TRY IT:
Check each statement against the passage on the `simstudy` package. Reply yes if it agrees and no if it does not, and quote the deciding words of the passage exactly. (a) Simulating with `simstudy` involves three fundamental steps. (b) Survival data can be added to the final data sets. (c) In `simstudy`, gamma-distributed data are generated by specifying a mean and a dispersion.

The `simstudy` package is a collection of functions that allows users to generate simulated data sets to explore modeling techniques or better understand data generating processes. The user defines the distributions of individual variables, specifies relationships between covariates and outcomes, and generates data based on these specifications. The final data sets can represent randomized control trials, repeated measure designs, cluster-randomized trials, or naturally observed data processes. Other complexities that can be added include survival data, correlated data, factorial study designs, step wedge designs, and missing data processes.

Simulation using `simstudy` has two fundamental steps. The user (1) **defines** the data elements of a data set and (2) **generates** the data based on these definitions. Additional functionality exists to simulate observed or randomized **treatment assignment/exposures**, to create **longitudinal/panel** data, to create **multi-level/hierarchical** data, to create data sets with **correlated variables** based on a specified covariance structure, to **merge** data sets, to create data sets with **missing** data, and to create non-linear relationships with underlying **spline** curves.

The overarching philosophy of `simstudy` is to create data generating processes that mimic the typical models used to fit those types of data. So, the parameterization of some of the data generating processes may not follow the standard parameterizations for the specific distributions. For example, in `simstudy` *gamma*-distributed data are generated based on the specification of a mean $\mu$ (or $\log(\mu)$) and a dispersion $d$, rather than shape $\alpha$ and rate $\beta$ parameters that more typically characterize the *gamma* distribution. When we estimate the parameters, we are modeling $\mu$ (or some function of $(\mu)$), so we should explicitly recover the `simstudy` parameters used to generate the model - illuminating the relationship between the underlying data generating processes and the models.

INFORMATION SUPPLIED:

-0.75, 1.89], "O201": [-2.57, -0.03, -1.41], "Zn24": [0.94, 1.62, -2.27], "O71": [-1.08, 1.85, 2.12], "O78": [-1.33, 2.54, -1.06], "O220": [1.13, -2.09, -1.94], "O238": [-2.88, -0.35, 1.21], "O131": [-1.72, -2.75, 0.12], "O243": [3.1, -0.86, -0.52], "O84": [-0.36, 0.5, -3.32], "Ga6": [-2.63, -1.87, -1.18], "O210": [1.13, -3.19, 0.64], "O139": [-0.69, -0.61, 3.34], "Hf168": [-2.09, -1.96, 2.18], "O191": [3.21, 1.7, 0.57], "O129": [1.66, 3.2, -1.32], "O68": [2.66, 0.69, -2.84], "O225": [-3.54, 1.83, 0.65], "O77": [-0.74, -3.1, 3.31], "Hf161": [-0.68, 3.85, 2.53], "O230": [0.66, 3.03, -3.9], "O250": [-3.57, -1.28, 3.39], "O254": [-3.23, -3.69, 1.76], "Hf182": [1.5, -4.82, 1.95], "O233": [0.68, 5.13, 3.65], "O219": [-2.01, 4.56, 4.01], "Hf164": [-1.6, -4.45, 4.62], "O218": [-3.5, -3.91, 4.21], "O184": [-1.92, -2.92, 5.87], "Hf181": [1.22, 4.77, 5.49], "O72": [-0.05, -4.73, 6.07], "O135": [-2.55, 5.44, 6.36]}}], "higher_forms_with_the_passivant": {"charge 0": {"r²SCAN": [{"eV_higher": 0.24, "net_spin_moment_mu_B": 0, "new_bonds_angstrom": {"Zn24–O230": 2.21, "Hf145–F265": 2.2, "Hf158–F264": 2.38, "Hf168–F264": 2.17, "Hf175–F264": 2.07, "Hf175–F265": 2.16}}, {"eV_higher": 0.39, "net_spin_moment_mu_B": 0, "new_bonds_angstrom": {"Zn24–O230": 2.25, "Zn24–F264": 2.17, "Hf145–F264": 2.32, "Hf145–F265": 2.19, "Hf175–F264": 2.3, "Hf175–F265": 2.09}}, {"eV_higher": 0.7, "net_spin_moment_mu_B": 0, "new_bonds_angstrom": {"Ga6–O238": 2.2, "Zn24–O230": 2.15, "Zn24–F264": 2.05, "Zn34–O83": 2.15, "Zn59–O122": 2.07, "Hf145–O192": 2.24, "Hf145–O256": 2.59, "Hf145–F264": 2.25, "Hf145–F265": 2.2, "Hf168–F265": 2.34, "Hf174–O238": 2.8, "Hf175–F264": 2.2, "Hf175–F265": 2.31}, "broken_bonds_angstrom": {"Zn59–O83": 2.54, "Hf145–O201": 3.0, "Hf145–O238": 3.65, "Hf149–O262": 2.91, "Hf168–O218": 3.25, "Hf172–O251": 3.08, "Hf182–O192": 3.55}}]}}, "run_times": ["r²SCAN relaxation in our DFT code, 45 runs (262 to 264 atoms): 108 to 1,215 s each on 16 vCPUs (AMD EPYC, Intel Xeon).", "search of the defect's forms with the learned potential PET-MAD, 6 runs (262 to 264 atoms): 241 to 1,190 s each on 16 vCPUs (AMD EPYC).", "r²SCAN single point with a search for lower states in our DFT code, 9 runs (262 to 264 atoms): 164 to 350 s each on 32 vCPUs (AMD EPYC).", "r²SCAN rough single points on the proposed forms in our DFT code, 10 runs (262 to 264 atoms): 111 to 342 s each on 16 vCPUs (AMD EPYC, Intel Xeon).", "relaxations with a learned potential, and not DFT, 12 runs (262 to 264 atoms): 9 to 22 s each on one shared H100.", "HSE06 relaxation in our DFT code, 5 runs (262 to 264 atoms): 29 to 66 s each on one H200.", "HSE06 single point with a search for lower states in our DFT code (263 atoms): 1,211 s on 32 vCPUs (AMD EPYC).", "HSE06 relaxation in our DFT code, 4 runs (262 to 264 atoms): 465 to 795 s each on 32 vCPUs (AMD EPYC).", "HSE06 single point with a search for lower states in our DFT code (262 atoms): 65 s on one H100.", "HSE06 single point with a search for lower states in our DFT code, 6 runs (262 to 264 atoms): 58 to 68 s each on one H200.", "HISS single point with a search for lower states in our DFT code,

---

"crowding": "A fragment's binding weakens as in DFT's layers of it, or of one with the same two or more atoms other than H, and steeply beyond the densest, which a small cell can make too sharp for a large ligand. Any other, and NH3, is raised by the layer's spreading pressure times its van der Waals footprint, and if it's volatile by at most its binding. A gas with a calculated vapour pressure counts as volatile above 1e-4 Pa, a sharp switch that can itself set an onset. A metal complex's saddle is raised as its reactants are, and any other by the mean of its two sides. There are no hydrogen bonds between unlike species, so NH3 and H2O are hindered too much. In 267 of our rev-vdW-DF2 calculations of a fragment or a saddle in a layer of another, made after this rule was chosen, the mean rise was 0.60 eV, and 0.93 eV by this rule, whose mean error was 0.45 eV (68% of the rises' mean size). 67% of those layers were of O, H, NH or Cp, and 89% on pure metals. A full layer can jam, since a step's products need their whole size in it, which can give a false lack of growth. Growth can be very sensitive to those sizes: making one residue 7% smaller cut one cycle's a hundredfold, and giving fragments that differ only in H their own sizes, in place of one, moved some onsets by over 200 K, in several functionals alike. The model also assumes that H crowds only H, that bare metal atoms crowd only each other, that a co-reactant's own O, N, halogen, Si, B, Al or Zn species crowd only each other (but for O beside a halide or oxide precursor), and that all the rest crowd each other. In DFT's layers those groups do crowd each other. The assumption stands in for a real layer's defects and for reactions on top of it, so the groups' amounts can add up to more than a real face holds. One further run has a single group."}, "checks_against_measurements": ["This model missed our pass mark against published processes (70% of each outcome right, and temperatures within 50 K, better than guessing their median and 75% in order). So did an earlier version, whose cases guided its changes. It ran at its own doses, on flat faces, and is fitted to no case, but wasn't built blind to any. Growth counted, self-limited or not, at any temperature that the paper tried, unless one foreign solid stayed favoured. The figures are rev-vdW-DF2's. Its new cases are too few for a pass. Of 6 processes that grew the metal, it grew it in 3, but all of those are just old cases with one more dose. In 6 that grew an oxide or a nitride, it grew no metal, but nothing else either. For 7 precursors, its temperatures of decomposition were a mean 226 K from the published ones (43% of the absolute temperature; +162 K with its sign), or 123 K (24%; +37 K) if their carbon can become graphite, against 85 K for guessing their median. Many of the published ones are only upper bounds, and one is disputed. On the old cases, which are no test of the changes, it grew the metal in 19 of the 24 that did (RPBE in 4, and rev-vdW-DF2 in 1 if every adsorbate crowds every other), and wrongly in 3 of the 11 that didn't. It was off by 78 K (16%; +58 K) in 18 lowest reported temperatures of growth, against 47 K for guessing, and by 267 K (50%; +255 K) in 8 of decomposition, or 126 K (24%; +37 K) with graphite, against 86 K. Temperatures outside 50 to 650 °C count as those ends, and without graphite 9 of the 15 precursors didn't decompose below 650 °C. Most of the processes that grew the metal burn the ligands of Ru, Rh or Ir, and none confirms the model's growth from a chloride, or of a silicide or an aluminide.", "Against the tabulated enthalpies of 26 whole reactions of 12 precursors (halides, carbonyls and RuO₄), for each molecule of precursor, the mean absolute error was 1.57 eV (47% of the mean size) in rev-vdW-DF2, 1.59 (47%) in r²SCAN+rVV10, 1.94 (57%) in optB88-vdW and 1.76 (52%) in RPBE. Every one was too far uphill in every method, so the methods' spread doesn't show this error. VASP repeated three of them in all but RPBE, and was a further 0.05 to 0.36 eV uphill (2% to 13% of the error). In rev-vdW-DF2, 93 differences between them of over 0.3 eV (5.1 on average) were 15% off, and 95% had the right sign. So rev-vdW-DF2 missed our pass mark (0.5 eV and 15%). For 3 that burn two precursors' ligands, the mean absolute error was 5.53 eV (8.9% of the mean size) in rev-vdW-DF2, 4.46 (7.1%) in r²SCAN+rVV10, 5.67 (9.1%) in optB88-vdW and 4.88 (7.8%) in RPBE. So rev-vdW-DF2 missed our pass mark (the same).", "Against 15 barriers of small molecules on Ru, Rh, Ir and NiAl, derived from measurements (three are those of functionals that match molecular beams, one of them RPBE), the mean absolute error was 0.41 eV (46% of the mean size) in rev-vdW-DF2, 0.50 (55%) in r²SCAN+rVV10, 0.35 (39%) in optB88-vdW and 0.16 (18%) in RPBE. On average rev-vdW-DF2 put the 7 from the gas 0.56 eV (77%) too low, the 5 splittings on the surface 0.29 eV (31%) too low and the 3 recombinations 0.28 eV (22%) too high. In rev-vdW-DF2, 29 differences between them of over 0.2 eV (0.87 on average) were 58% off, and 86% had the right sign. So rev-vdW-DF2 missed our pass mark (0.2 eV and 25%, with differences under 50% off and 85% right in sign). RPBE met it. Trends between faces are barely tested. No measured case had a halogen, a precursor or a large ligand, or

---

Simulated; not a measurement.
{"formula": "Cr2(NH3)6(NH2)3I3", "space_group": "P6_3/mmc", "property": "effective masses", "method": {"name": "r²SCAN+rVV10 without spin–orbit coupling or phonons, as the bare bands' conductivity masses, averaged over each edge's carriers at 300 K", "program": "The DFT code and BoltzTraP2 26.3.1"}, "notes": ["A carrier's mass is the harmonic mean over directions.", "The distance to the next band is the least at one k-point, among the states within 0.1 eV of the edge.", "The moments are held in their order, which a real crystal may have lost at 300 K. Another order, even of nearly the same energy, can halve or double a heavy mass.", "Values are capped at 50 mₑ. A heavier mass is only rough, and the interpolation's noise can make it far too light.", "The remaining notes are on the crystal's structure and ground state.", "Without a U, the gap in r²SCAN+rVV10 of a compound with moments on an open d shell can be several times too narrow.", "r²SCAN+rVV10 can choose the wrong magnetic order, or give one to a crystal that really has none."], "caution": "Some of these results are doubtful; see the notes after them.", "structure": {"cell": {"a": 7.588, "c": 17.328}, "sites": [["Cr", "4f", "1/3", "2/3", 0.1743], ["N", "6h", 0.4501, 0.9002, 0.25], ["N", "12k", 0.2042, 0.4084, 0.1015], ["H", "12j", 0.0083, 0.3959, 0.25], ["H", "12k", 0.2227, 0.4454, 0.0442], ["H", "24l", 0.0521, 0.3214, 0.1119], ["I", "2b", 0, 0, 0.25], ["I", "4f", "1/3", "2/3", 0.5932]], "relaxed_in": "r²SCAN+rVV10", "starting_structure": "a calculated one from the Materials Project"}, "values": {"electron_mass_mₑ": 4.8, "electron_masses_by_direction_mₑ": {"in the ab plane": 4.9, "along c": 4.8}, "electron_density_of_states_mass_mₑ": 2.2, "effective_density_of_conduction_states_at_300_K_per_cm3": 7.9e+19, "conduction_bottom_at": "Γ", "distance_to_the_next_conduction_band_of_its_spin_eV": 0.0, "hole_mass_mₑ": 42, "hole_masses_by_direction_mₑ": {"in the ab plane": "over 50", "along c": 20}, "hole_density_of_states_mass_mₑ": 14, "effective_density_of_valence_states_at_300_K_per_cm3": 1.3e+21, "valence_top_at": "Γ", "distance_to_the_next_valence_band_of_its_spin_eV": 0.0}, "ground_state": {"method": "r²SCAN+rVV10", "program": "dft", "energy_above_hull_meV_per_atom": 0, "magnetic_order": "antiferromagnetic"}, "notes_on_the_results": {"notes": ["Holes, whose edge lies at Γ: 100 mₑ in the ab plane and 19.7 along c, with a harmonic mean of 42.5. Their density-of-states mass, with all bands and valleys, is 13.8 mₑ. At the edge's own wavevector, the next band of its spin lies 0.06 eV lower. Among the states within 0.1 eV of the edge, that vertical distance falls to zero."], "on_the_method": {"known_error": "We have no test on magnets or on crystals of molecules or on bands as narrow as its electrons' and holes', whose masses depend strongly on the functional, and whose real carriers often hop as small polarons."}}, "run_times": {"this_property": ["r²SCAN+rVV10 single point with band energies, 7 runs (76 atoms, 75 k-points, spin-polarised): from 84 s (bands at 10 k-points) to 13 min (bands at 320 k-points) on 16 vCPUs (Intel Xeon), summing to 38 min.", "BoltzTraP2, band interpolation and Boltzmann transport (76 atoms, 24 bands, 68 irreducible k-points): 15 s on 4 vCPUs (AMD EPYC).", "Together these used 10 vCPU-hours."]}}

ANSWER SPACE:
(a) No: "Simulation using `simstudy` has two fundamental steps."
(b) Yes: "Other complexities that can be added include survival data"
(c) Yes: "in `simstudy` *gamma*-distributed data are generated based on the specification of a mean $\mu$ (or $\log(\mu)$) and a dispersion $d$"